The weapon was said to be pointed down toward a screening table when it discharged, according to CNN .
As for Popkin, CNN quotes the police report as saying he initially intended to put the gun in his checked luggage but decided to remove it because he was afraid it would cause that bag to exceed his airline's weight limit.
Fox 5 TV of Atlanta reports that the 43-year-old Popkin "was transported to the Clayton County Jail" and now "faces a charge of carrying a concealed weapon."
The TSA says the Atlanta incident is just one of more than 1,100 so far this year in which firearms have been discovered at airport security checkpoints across the nation.
And the Atlanta incident comes exactly a week after another man was arrested after he forgot to remove his firearm from his checked luggage in Memphis.
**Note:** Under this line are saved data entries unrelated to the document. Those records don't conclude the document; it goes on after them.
{"formula": "Sc11Ag4In9", "sg": "Cmmm", "xc": "r²SCAN", "mean Bader charge on scandium atoms [e]": 1.42, "mean Bader charge on silver atoms [e]": -1.46, "mean Bader charge on indium atoms [e]": -1.08}
{"formula": "monoclinic AgCm2Cl8", "sg": "C2/m", "xc": "r2SCAN+rVV10", "Ag-projected spin moment magnitude from a calculation with spin-orbit coupling [Bohr magnetons]": 0.34, "Cm spin moment magnitude (with SOC) [Bohr magnetons]": 6.53, "total spin moment (SOC included) [μB per formula unit]": 12.68}
{"formula": "hexagonal Mg15Zn", "sg": "P-6m2", "xc": "r²SCAN", "worst-axis resistivity scaling figure of merit ρ_0 × λ [×10⁻¹⁶ Ω m²]": 13.1}
{"formula": "monoclinic Li4Cr3Ti5O16", "sg": "Cm", "xc": "r2SCAN+U", "magnetic moment [μ_B/atom]": 0.04}
{"formula": "Mg3Sb2", "sg": "Ia-3", "xc": "HSE", "calculated direct gap E_g^dir [eV]": 1.77, "calculated E_g (with SOC) [eV]": 1.55, "calculated minimum direct band gap with spin-orbit coupling [eV]": 1.55, "lab value": "Mg3Sb2 (P-3m1): band gap = 0.82 eV (0 K)"}
{"formula": "triclinic TlCaCo2Br8", "sg": "P-1", "xc": "r2SCAN+U+rVV10 shifted to the HSE06 gap", "long-wavelength refractive index": 2.44, "high-frequency dielectric constant": 5.96, "refractive index at a wavelength of 589 nm": 1.84, "birefringence in the long-wavelength limit": 0.691, "589 nm birefringence": 0.285, "direct-transition absorption onset at α = 1 × 10⁴ cm⁻¹ [eV]": 0.70}
{"formula": "tetragonal CePaAsN2", "sg": "I4mm", "xc": "r²SCAN", "energy offset between the first and second valence bands [eV]": 0.00}
{"formula": "Y2Ir3PdSi4", "sg": "P-4m2", "xc": "r²SCAN", "imaginary dielectric function ε_2 (interband only) at 3 eV": 8.0, "imaginary dielectric function ε_2 (interband only) at 5 eV": 8.2}
{"formula": "BaPt2BiAs", "sg": "P21/m", "xc": "r²SCAN", "Bi quadrupolar coupling magnitude [MHz]": 447, "highest-frequency Bi NQR line [MHz]": 72.8, "As-site V_zz [×10²¹ V/m²]": 4.65, "EFG asymmetry parameter η at the As site": 0.43, "As quadrupolar coupling magnitude [MHz]": 35.0, "highest-frequency As NQR line [MHz]": 18.0}
{"formula": "hexagonal Zr2MnNi3", "sg": "P6_3/mmc", "xc": "r²SCAN", "logarithmic volume derivative of the magnetic moment": 1.27, "bulk modulus (K) [GPa]": 152}
{"formula": "monoclinic SnH2I2", "sg": "C2/m", "xc": "r2SCAN+rVV10", "Sn-site V_zz [×10²¹ V/m²]": -9.82, "EFG asymmetry parameter η at the Sn site": 0.48, "I-site V_zz [×10²¹ V/m²]": -36.0, "EFG asymmetry parameter η at the I site": 0.92, "I quadrupolar coupling magnitude [MHz]": 598, "highest-frequency I NQR line [MHz]": 160}
{"formula": "Ti2N2F", "sg": "I4/mmm", "xc": "r²SCAN", "R(450 nm) [%]": 19, "R(550 nm) [%]": 17, "R(633 nm) [%]": 19, "R(650 nm) [%]": 20}
{"formula": "monoclinic LaRhSn", "sg": "C2/m", "xc": "r²SCAN", "imaginary dielectric function ε_2 (interband only) at 3 eV": 14, "imaginary dielectric function ε_2 (interband only) at 5 eV": 9.6}
{"formula": "orthorhombic ScPd4", "sg": "Imma", "xc": "r²SCAN", "formation enthalpy [eV atom⁻¹]": -0.65}
{"formula": "tetragonal FeIr3", "sg": "P4/mmm", "xc": "r²SCAN", "mean Bader charge on iron atoms [e]": 0.72, "mean Bader charge on iridium atoms [e]": -0.24}
{"formula": "monoclinic C5H8N4OS", "sg": "P2_1/c", "xc": "r2SCAN+rVV10", "S quadrupolar coupling magnitude [MHz]": 29.2, "highest-frequency S NQR line [MHz]": 16.2}
{"formula": "orthorhombic Ca2CuSn6", "sg": "Amm2", "xc": "r²SCAN", "imaginary dielectric function ε_2 (interband only) at 0.5 eV": 64, "imaginary dielectric function ε_2 (interband only) at 0.75 eV": 39, "imaginary dielectric function ε_2 (interband only) at 1 eV": 40, "imaginary dielectric function ε_2 (interband only) at 1.25 eV": 33, "imaginary dielectric function ε_2 (interband only) at 1.5 eV": 25, "imaginary dielectric function ε_2 (interband only) at 2 eV": 22}
{"formula": "MgCdSi2P4", "sg": "I-4", "xc": "r²SCAN", "electron eff. mass (ab plane) [m_0]": 0.34, "electron effective mass along [001] [m_0]": 0.59}
{"formula": "tetragonal La5InGa4", "sg": "P4/mmm", "xc": "r²SCAN", "V/N [Å^3/atom]": 27.6}
{"formula": "trigonal SrAlSnH", "sg": "P3m1", "xc": "r²SCAN", "shortest Al–H distance [Å]": 1.72, "shortest Sr–H distance [Å]": 2.64, "shortest Al–Sn distance [Å]": 2.68}
{"formula": "triclinic C18H6Br2Cl6N", "sg": "P-1", "xc": "r2SCAN+rVV10", "occupation n_2p per C atom": 2.6, "DOS-weighted average of E − E_VBM over occupied C 2p states [eV]": -5.66, "occupation n_1s per H atom": 0.7, "DOS-weighted average of E − E_VBM over occupied H 1s states [eV]": -6.52, "occupation n_2p per N atom": 3.5, "DOS-weighted average of E − E_VBM over occupied N 2p states [eV]": -4.08}
{"formula": "tetragonal LaZn2Al2", "sg": "I4/mmm", "xc": "r²SCAN", "R(450 nm) [%]": 59, "R(550 nm) [%]": 57, "R(633 nm) [%]": 55, "R(650 nm) [%]": 55}
{"formula": "orthorhombic TaCrCo", "sg": "Amm2", "xc": "r²SCAN", "mean Bader charge on tantalum atoms [e]": 0.82, "mean Bader charge on chromium atoms [e]": -0.05, "mean Bader charge on cobalt atoms [e]": -0.77}
{"formula": "hexagonal LuPtSn", "sg": "P-62m", "xc": "r²SCAN", "shear modulus of elasticity [GPa]": 61.6, "E [GPa]": 159, "Poisson's ratio σ": 0.29, "volumetric mass density [g/cm3]": 13, "bulk modulus (K) [GPa]": 126, "universal anisotropy index (5G_V/G_R + K_V/K_R − 6)": 0.23}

The Commercial Appeal of Memphis reports 33-year-old Frederick Mallick of Texas forgot to remove a .38-caliber Smith & Wesson from his carry-on while going through screening at Memphis International last Sunday (Dec. 4).
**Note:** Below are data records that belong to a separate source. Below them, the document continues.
Calculated properties

(10-10)-oriented Mg2 Rh1 Si1 surface [P6_3/mmc], 10.8 Å slab
functional: r2SCAN meta-GGA
mean nearest-neighbour distance: 2.543 Å
geometric slab thickness excluding atomic radii: 9.540 Å
separation of the closest pair of atoms: 2.313 Å

(010)-oriented Ga1 Pd8 Te2 surface [P-1], 12.0 Å slab
functional: r2SCAN meta-GGA
mean nearest-neighbour distance: 2.573 Å
geometric slab thickness excluding atomic radii: 10.32 Å
separation of the closest pair of atoms: 2.399 Å

(100)-oriented Dy1 Fe4 Si2 surface [P4_2/mnm], 7.0 Å slab
functional: GGA-PBEsol
mean nearest-neighbour distance: 2.351 Å
geometric slab thickness excluding atomic radii: 6.701 Å
separation of the closest pair of atoms: 2.231 Å

(110)-oriented Co1 Mn2 Sb1 surface [F-43m], 8.3 Å slab
functional: GGA-PBEsol
remark: doubtful
mean nearest-neighbour distance: 2.466 Å
geometric slab thickness excluding atomic radii: 8.051 Å
separation of the closest pair of atoms: 2.409 Å

Y5Cu4Al [P4/mmm], (101) surface, 10.1 Å film
functional: r2SCAN meta-GGA
mean nearest-neighbour distance: 2.879 Å
geometric slab thickness excluding atomic radii: 9.524 Å
separation of the closest pair of atoms: 2.565 Å

Bi1 Sb1 Te3 [Pmn2_1], nanosheet, 1L
functional: r2SCAN+D3(BJ)
mean nearest-neighbour distance: 2.934 Å
z_max − z_min of the atomic positions: 6.609 Å
a: 4.308 Å
unit-cell parameter b: 10.71 Å

(110)-oriented Au1 Ca1 Pt1 Sr1 surface [F-43m], 5.1 Å slab
functional: r2SCAN meta-GGA
mean nearest-neighbour distance: 2.912 Å
geometric slab thickness excluding atomic radii: 3.278 Å
separation of the closest pair of atoms: 2.852 Å

Ag1 Rh2 Sn2, film with its surfaces parallel to the (100) planes, ca. 11 Å thick, in the ordered crystal's own setting, outermost Rh sites occupied by Ir
functional: GGA-PBEsol
mean nearest-neighbour distance: 2.691 Å
z_max − z_min of the atomic positions: 9.932 Å
distance from a substituted site to the nearest host atom in the film: 2.633 Å

(11-20)-oriented N4 Nb1 Ta2 V1 surface [P-6m2], 5.8 Å slab
functional: r2SCAN meta-GGA
mean nearest-neighbour distance: 2.061 Å
geometric slab thickness excluding atomic radii: 4.286 Å
separation of the closest pair of atoms: 1.958 Å

(101)-oriented Ag2 Cu3 surface [I4/mmm], 8.2 Å slab
functional: r2SCAN meta-GGA
mean nearest-neighbour distance: 2.508 Å
geometric slab thickness excluding atomic radii: 7.190 Å
separation of the closest pair of atoms: 2.420 Å

YScN2 [R-3m], (10-10) surface, 5.7 Å film
functional: r2SCAN meta-GGA
mean nearest-neighbour distance: 2.071 Å
geometric slab thickness excluding atomic radii: 4.821 Å
separation of the closest pair of atoms: 1.963 Å

ruthenium trioxide (RuO3) [P6_322], (11-20) surface, 4.7 Å slab
functional: r2SCAN meta-GGA
mean nearest-neighbour distance: 1.748 Å
geometric slab thickness excluding atomic radii: 5.025 Å
separation of the closest pair of atoms: 1.670 Å

(101)-oriented ordered NbW0.8Mo0.2 surface [P4/mmm], 12.6 Å slab
functional: r2SCAN meta-GGA
mean nearest-neighbour distance: 2.704 Å
geometric slab thickness excluding atomic radii: 11.68 Å
separation of the closest pair of atoms: 2.571 Å

(100)-oriented Ag2 Cu1 Se4 Sn1 surface [I-4], 14.7 Å slab
functional: r2SCAN meta-GGA
mean nearest-neighbour distance: 2.465 Å
geometric slab thickness excluding atomic radii: 15.24 Å
separation of the closest pair of atoms: 2.379 Å

ScGaN2 [Cm], (010) surface, 5.1 Å film
functional: HSE06 hybrid DFT
mean nearest-neighbour distance: 1.918 Å
geometric slab thickness excluding atomic radii: 3.506 Å
separation of the closest pair of atoms: 1.808 Å

V2CGe [P63/mmc], (11-20) surface, 5.9 Å film
functional: r2SCAN meta-GGA
mean nearest-neighbour distance: 2.111 Å
geometric slab thickness excluding atomic radii: 4.710 Å
separation of the closest pair of atoms: 1.932 Å

Hf2SnSe5Te [Cm], sheet, 2 layers
functional: HSE06+D3
mean nearest-neighbour distance: 2.660 Å
z_max − z_min of the atomic positions: 9.877 Å
average layer spacing d_avg: 6.530 Å

(11-20)-oriented Ca1 In2 surface [P6_3/mmc], 9.7 Å slab
functional: r2SCAN meta-GGA
mean nearest-neighbour distance: 3.059 Å
geometric slab thickness excluding atomic radii: 7.747 Å
separation of the closest pair of atoms: 2.949 Å

(001)-oriented Au5 Cu2 surface [C2/c], 10.9 Å slab
functional: r2SCAN meta-GGA
mean nearest-neighbour distance: 2.569 Å
geometric slab thickness excluding atomic radii: 9.688 Å
separation of the closest pair of atoms: 2.490 Å

(010)-oriented C4 Hf3 W1 surface [C2/m], 8.0 Å slab
functional: r2SCAN meta-GGA
mean nearest-neighbour distance: 2.142 Å
geometric slab thickness excluding atomic radii: 6.519 Å
separation of the closest pair of atoms: 2.026 Å

(110)-oriented pyrite-type GeN2 surface, 5.0 Å slab
functional: r2SCAN meta-GGA
mean nearest-neighbour distance: 1.544 Å
geometric slab thickness excluding atomic radii: 4.665 Å
separation of the closest pair of atoms: 1.250 Å

BaNiGa2 [Cmcm], (001) surface, 14.1 Å film
functional: r2SCAN meta-GGA
mean nearest-neighbour distance: 2.624 Å
geometric slab thickness excluding atomic radii: 12.58 Å
separation of the closest pair of atoms: 2.359 Å

(100)-oriented Ca2 Ir2 Ni1 surface [Immm], 10.8 Å slab
functional: r2SCAN meta-GGA
mean nearest-neighbour distance: 2.654 Å
geometric slab thickness excluding atomic radii: 9.033 Å
separation of the closest pair of atoms: 2.398 Å

dimolybdenum carbide (Mo2C) [Pnnm], (110) surface, 10.4 Å slab
functional: r2SCAN meta-GGA
mean nearest-neighbour distance: 2.072 Å
geometric slab thickness excluding atomic radii: 9.479 Å
separation of the closest pair of atoms: 1.982 Å

Ge1 Pt2 Sr1 Zn1, film with its surfaces parallel to the (100) planes, ca. 9 Å thick, in the ordered crystal's own setting, outermost Pt sites occupied by Ir
functional: GGA-PBEsol
mean nearest-neighbour distance: 2.599 Å
z_max − z_min of the atomic positions: 6.793 Å
distance from a substituted site to the nearest host atom in the film: 2.381 Å

(11-20)-oriented Au1 Ba2 N1 surface [R-3m], 14.0 Å slab
functional: HSE06 hybrid DFT
mean nearest-neighbour distance: 2.800 Å
geometric slab thickness excluding atomic radii: 13.05 Å
separation of the closest pair of atoms: 2.485 Å

(100)-oriented Au2 Ga2 Y1 surface [I4/mmm], 4.0 Å slab
functional: r2SCAN meta-GGA
mean nearest-neighbour distance: 2.654 Å
geometric slab thickness excluding atomic radii: 2.667 Å
separation of the closest pair of atoms: 2.562 Å

(110)-oriented Co1 Fe2 Ni1 Pt2 surface [P4mm], 5.6 Å slab
functional: r2SCAN meta-GGA
mean nearest-neighbour distance: 2.518 Å
geometric slab thickness excluding atomic radii: 3.845 Å
separation of the closest pair of atoms: 2.366 Å

(110)-oriented Ag1 Cu3 surface [P4/mmm], 9.5 Å slab
functional: r2SCAN meta-GGA
mean nearest-neighbour distance: 2.503 Å
geometric slab thickness excluding atomic radii: 8.128 Å
separation of the closest pair of atoms: 2.398 Å

Ni4Cu4Zn [I4/mmm], (001) surface, 3.6 Å film
functional: r2SCAN meta-GGA
mean nearest-neighbour distance: 2.408 Å
geometric slab thickness excluding atomic radii: 1.934 Å
separation of the closest pair of atoms: 2.358 Å

(001)-oriented Mn1 Ni2 surface [I4_1/amd], 10.8 Å slab
functional: r2SCAN meta-GGA
mean nearest-neighbour distance: 2.461 Å
geometric slab thickness excluding atomic radii: 9.175 Å
separation of the closest pair of atoms: 2.417 Å

(100)-oriented Cr1 F8 Mn2 Sr1 surface [Cmmm], 10.5 Å slab
functional: r2SCAN meta-GGA
remark: not the ground state
mean nearest-neighbour distance: 2.076 Å
geometric slab thickness excluding atomic radii: 9.638 Å
separation of the closest pair of atoms: 1.927 Å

The Commercial Appeal writes he "was arrested by airport police and landed in Shelby County Jail. He was charged with the misdemeanors of violating airport security and possessing a weapon in a prohibited place."
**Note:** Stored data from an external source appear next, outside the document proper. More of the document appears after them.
DFT results

bare Ru(0001), reaction SiH(NMe2)3 → Si(NMe2)3* + H* (SiH(NMe2)3 = tris(dimethylamino)silane), 1.01 nm² cell by optB88-vdW//r2SCAN+rVV10 (remark: not checked against measurements) → energy change of reaction from isolated reactants to adsorbed products -3.07 eV
zinc-blende Si0.5Ge0.5, Pt replacing Si, ordered alloy, total magnetic moment 1 μB for q = +1 and 2 μB for q = 0 by r2SCAN meta-GGA (remark: the same atoms are lower as another defect; the spin is unsure; this method missed its lab check) → (+1/0) charge transition level above the VBM 0.23 eV, (+1/0) charge transition level below the CBM 0.54 eV
reactant complex of the gas-phase oxidative addition RhCp + CH3CH2I → Rh(C2H5)CpI, S = 1 by PW6B95-D3(BJ)//ωB97X-D3(BJ) (remark: not checked against measurements) → ΔH_298 with respect to the isolated reactants -92.4 kJ/mol
a free-standing (100) film of 8 cation layers cut from tetragonal (P42/nmc) Hf0.5Zr0.5O2, indexed on a 3.6 × 3.6 × 5.2 Å cell, Hf and Zr in alternate planes, with 1 H2O taken up on each face per 37 Å² cell by one-shot HSE06 on r2SCAN+rVV10 orbitals and geometries (remark: not checked against measurements; it may have no barrier to the lower form; only metastable) → energy above the monoclinic bulk (space group P21/c), with H2O referenced to the free molecule at 0 K 302.8 meV per cation
reaction MoO2Cl2(g) + 5 SiH3N(CH3)2(g) → MoSi2(s) + 5 CH3NCH2(g) + SiCl2(g) + 2 SiO(g) + 10 H2(g) by RPBE//rev-vdW-DF2 (remark: this method missed its lab check, putting depositions too far uphill) → reaction energy without zero-point or thermal corrections 7.92 eV, ΔrG at 200 °C, pi = 1 bar for every gas -0.58 eV, ΔrG at 300 °C, pi = 1 bar for every gas -2.08 eV, ΔrG at 400 °C, pi = 1 bar for every gas -3.60 eV
nickel monoaluminide in Pm-3m, Ta replacing Ni by PBEsol on r2SCAN geometries (remark: not checked against measurements) → E_sol(Ta), μ_Ta = E_bulk(Ta), μ_Ni = E_bulk(Ni) 2.97 eV
aqueous cleavage of the Si-H bond of Si-H at a corner of a ten-atom cage cut from silicon and capped with H, as on a (111) face (a cluster model of silicon) by water, pure water, 3 explicit water molecules added, via the associative pathway by ωB97M-V/C-PCM//B3LYP-D4 (remark: this method missed its lab check) → ΔG(separated reactants → reactant complex) at 25 °C 26.6 kJ/mol, G(adduct intermediate) − G(separated reactants) at 25 °C 130.6 kJ/mol, relative Gibbs free energy of transition state 2 at 25 °C (Si–H bond cleavage plus 2 H transfers, separated reactants = 0) 157.9 kJ/mol, product-complex free energy at 25 °C, referenced to the free reactants -20.9 kJ/mol
the Σ83 (735)[11-2] symmetric tilt grain boundary in rock-salt TiN by PBEsol + Landauer transport (remark: the same calculation in r2SCAN missed its lab check on pure metals' clean boundaries) → specific resistance 1.15 fΩ m², 1 − T̄ (T̄ = mean electron transmission probability) 59.8 %, Landauer conductance per unit area 0.5189 ×10¹⁵ S/m²
am-Ga2O3, Ga atom (bonded to 5 O at 1.92 to 2.05 Å), defect-free quenched configuration #4 by r2SCAN meta-GGA (remark: such values missed their lab check; a learned potential made the glass; the sign means little, as η is near 1) → ⁷¹Ga C_Q -19.4 MHz, quadrupolar asymmetry 0.95
the aqueous cleavage of the Y-O bond of YF2(H2O)-OY(OH)2(H2O) (a cluster model of Y2O3) by HF2⁻, 3 further explicit waters, etchant at 1 mol/L, an alternative to the lowest path found, a path on which the metal first binds the new group by PBE0-D3(BJ)/SMD//B3LYP-D4 (remark: this method missed its lab check; the metal has fewer neighbors than in many solids, so may react far more easily than its film; the metal may hold too few waters; ωB97M-V's barriers on metals are below measured ones; forms with a further bridge, which can be much lower, were left out) → Gibbs free energy barrier at 25 °C (largest rise from the reactants or any preceding minimum) 37.1 kJ/mol
Mo/N-terminated (001) surface of β-phase Mo2N with a layer of adsorbed H atoms, A = 1.08 nm² by rev-vdW-DF2 → surface work function at 0.9 adsorbates/nm² 4.16 eV, mean Bader charge per adsorbate at 0.9 per nm² -0.43 e, surface work function at 3.7 adsorbates/nm² 4.18 eV, mean Bader charge per adsorbate at 3.7 per nm² -0.44 e, surface work function at 5.6 adsorbates/nm² 4.20 eV, mean Bader charge per adsorbate at 5.6 per nm² -0.44 e
amorphous In-Ga-Zn-O (In:Ga:Zn = 4:1:1), O atom (bonded to 4 In; 2.07 Å from the defect) at interstitial H (charge -1; as a hydroxyl; nearest metals In at 2.4 Å, In at 2.5 Å, In at 2.8 Å, In at 2.9 Å and In at 2.9 Å) by HSE06 on r2SCAN geometries (remark: such values missed their lab check; a learned potential made the glass; it may ionize in a larger cell; metals trap two of the electrons, and in HSE06 such forms are almost never as stable as charge +1; includes a lasting rearrangement of the glass) → ¹⁷O NMR quadrupolar coupling parameter C_Q 2.89 MHz
beta-trisilicon tetranitride, Zn in an interstitial position, charge state +2, free-carrier scattering neglected, defect concentration 1 × 10²⁰ cm⁻³ by PBEsol (partly with r2SCAN force constants) + T-matrix and Boltzmann transport (remark: the same calculation in r2SCAN missed its lab check on dopants that give free carriers; the defect's scattering is probably a little low; this method makes the pure crystal's conductivity far too high; rough, as an atom is too loosely held to be harmonic) → average inverse relaxation time for phonon-defect scattering at 2 THz 1.1 ns⁻¹, average inverse relaxation time for phonon-defect scattering at 3 THz 7.9 ns⁻¹, average inverse relaxation time for phonon-defect scattering at 4 THz 150 ns⁻¹, average inverse relaxation time for phonon-defect scattering at 6 THz 39 ns⁻¹, average inverse relaxation time for phonon-defect scattering at 8 THz 51 ns⁻¹, average inverse relaxation time for phonon-defect scattering at 12 THz 57 ns⁻¹
Al replacing one Ni atom at a depth of 0.7 Å in Ni-terminated δ-Ni2Si(100), b < a < c setting, Al relaxes off-site by BEEF-vdW on rescaled rev-vdW-DF2 geometries (remark: the same calculation in rev-vdW-DF2 missed its lab check on pure metals; the clean slab may be magnetic) → energy to replace one nickel atom with aluminum, using solid aluminum and ferromagnetic solid nickel as reservoirs 0.18 eV
gaseous IrCl, name: iridium monochloride by CCSD(T)//ωB97X-D3(BJ) (remark: not checked against measurements; includes a large, rough spin-orbit shift) → EA (vertical) 1.80 eV
Al(Me-amd)(CH3) adsorbed on Al/Rh-terminated RhAl(110), Me-amd: N,N'-dimethylacetamidinate by rev-vdW-DF2 → internal C-C bond length of the adsorbate 1.49 Å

Frederick Mallick, Mallick's 70-year-old father, called for changes to the way authorities handle guns brought to security checkpoints.
"There needs to be another system in place in the way they are doing this," the Frederick Mallick says to the newspaper. "They'll take an innocent, what I call an innocent tourist or visitor that has got no criminal record at all -- certainly a good citizen, not a terrorist … They're taking them, booking them, putting them in jail, having to go before a magistrate, having to get a bond, just because they inadvertently forgot that they had this in there."
It was the 11th such incident at Memphis airport this year, a TSA spokesman says to the Commercial Appeal.